Task statement
All of the data below is to be copied exactly.

Provided data
***

formula & symmetry & system & theory & remark & result & expt. \\
\hline
L12 NbIr$_3$ & - & uniaxial ε_[110] = +3%, ε$_⊥$ = 0 & OFR2 & - & average DOS within approximately ±0.2 eV of the Fermi level 0.403 states/eV per atom; average Fermi velocity 5.998 10⁵ m/s; total energy per atom referenced to zero strain 24.29 meV per atom; uniaxial stress (tension positive) 17.19 GPa & - \\
magnesium metatitanate perovskite & Pnma & - & r2SCAN meta-GGA & - & largest normal-mode wavenumber at the simulation cell's Brillouin-zone center 793.1 1/cm & - \\
CdSnO3 & R3c & - & DFT (PBEsol) & - & directional harmonic mean hole mass ⟨1/m$_h$*⟩⁻¹ 2.068 m0; modulus of rigidity (Hill average) 72.08 GPa; Hill-averaged Young's modulus 188.6 GPa; c$_{11}$ 297.3 GPa; c$_{12}$ 144.4 GPa; c$_{13}$ 109.5 GPa & - \\
Y$_3$CoAl$_3$Si$_2$ & P$\bar{6}$2m & - & r2SCAN meta-GGA & - & room-temperature resistivity 34.7 μΩ·cm & - \\
lanthanum sesquiselenide & C2/c & - & evGW0@r²SCAN & - & calculated direct band gap 3.196 eV & La2Se3 (I-43d): band gap 2.3 eV \\
tetraindium triselenide & R$\bar{3}$m & - & r2SCAN meta-GGA & - & average volume per atom 26.3 Å³/atom & - \\
Zr$_4$Pt$_2$CN & P$\bar{3}$m1 & - & r2SCAN meta-GGA & - & average DOS within approximately ±0.2 eV of the Fermi level 0.664 states/eV per atom & - \\
HfPdCuSn2 & I-4m2 & - & r²SCAN+SOC & - & average volume per atom 19.2 Å³/atom & - \\
Sc2Mn2CoNi3 & Fmmm & - & r2SCAN meta-GGA & - & theoretical density 6.533 g/cc; nearest-neighbor distance averaged over all atoms 2.618 angstrom; lattice parameter a 6.302 angstrom; lattice constant b 8.364 angstrom; lattice parameter c 8.386 angstrom; Co-site bond length averaged over the 12 nearest neighbours 2.734 angstrom & - \\
EuCuSF & P4/nmm & - & HSE06 hybrid DFT & - & E$_f$ -2.22 eV/atom & - \\
Mg3Cd3Se2Te4 & P3m1 & +1% biaxial strain in the (0001) plane & DFT (PBEsol) & - & total energy per atom referenced to zero strain 1.331 meV per atom; mean in-plane stress (negative in compression) 0.676 GPa & - \\
WMo3Ru4 & P-6m2 & - & HSE06 hybrid DFT & - & average DOS within approximately ±0.2 eV of the Fermi level 0.628 states/eV per atom; modulus of rigidity (Hill average) 129.3 GPa; Hill-averaged Young's modulus 342.0 GPa; c$_{11}$ 494.3 GPa; c$_{12}$ 295.8 GPa; c$_{13}$ 174.5 GPa & - \\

***

Reply to the task
formula & symmetry & system & theory & remark & result & expt. \\
\hline
L12 NbIr$_3$ & - & uniaxial ε_[110] = +3%, ε$_⊥$ = 0 & OFR2 & - & average DOS within approximately ±0.2 eV of the Fermi level 0.403 states/eV per atom; average Fermi velocity 5.998 10⁵ m/s; total energy per atom referenced to zero strain 24.29 meV per atom; uniaxial stress (tension positive) 17.19 GPa & - \\
magnesium metatitanate perovskite & Pnma & - & r2SCAN meta-GGA & - & largest normal-mode wavenumber at the simulation cell's Brillouin-zone center 793.1 1/cm & - \\
CdSnO3 & R3c & - & DFT (PBEsol) & - & directional harmonic mean hole mass ⟨1/m$_h$*⟩⁻¹ 2.068 m0; modulus of rigidity (Hill average) 72.08 GPa; Hill-averaged Young's modulus 188.6 GPa; c$_{11}$ 297.3 GPa; c$_{12}$ 144.4 GPa; c$_{13}$ 109.5 GPa & - \\
Y$_3$CoAl$_3$Si$_2$ & P$\bar{6}$2m & - & r2SCAN meta-GGA & - & room-temperature resistivity 34.7 μΩ·cm & - \\
lanthanum sesquiselenide & C2/c & - & evGW0@r²SCAN & - & calculated direct band gap 3.196 eV & La2Se3 (I-43d): band gap 2.3 eV \\
tetraindium triselenide & R$\bar{3}$m & - & r2SCAN meta-GGA & - & average volume per atom 26.3 Å³/atom & - \\
Zr$_4$Pt$_2$CN & P$\bar{3}$m1 & - & r2SCAN meta-GGA & - & average DOS within approximately ±0.2 eV of the Fermi level 0.664 states/eV per atom & - \\
HfPdCuSn2 & I-4m2 & - & r²SCAN+SOC & - & average volume per atom 19.2 Å³/atom & - \\
Sc2Mn2CoNi3 & Fmmm & - & r2SCAN meta-GGA & - & theoretical density 6.533 g/cc; nearest-neighbor distance averaged over all atoms 2.618 angstrom; lattice parameter a 6.302 angstrom; lattice constant b 8.364 angstrom; lattice parameter c 8.386 angstrom; Co-site bond length averaged over the 12 nearest neighbours 2.734 angstrom & - \\
EuCuSF & P4/nmm & - & HSE06 hybrid DFT & - & E$_f$ -2.22 eV/atom & - \\
Mg3Cd3Se2Te4 & P3m1 & +1% biaxial strain in the (0001) plane & DFT (PBEsol) & - & total energy per atom referenced to zero strain 1.331 meV per atom; mean in-plane stress (negative in compression) 0.676 GPa & - \\
WMo3Ru4 & P-6m2 & - & HSE06 hybrid DFT & - & average DOS within approximately ±0.2 eV of the Fermi level 0.628 states/eV per atom; modulus of rigidity (Hill average) 129.3 GPa; Hill-averaged Young's modulus 342.0 GPa; c$_{11}$ 494.3 GPa; c$_{12}$ 295.8 GPa; c$_{13}$ 174.5 GPa & - \\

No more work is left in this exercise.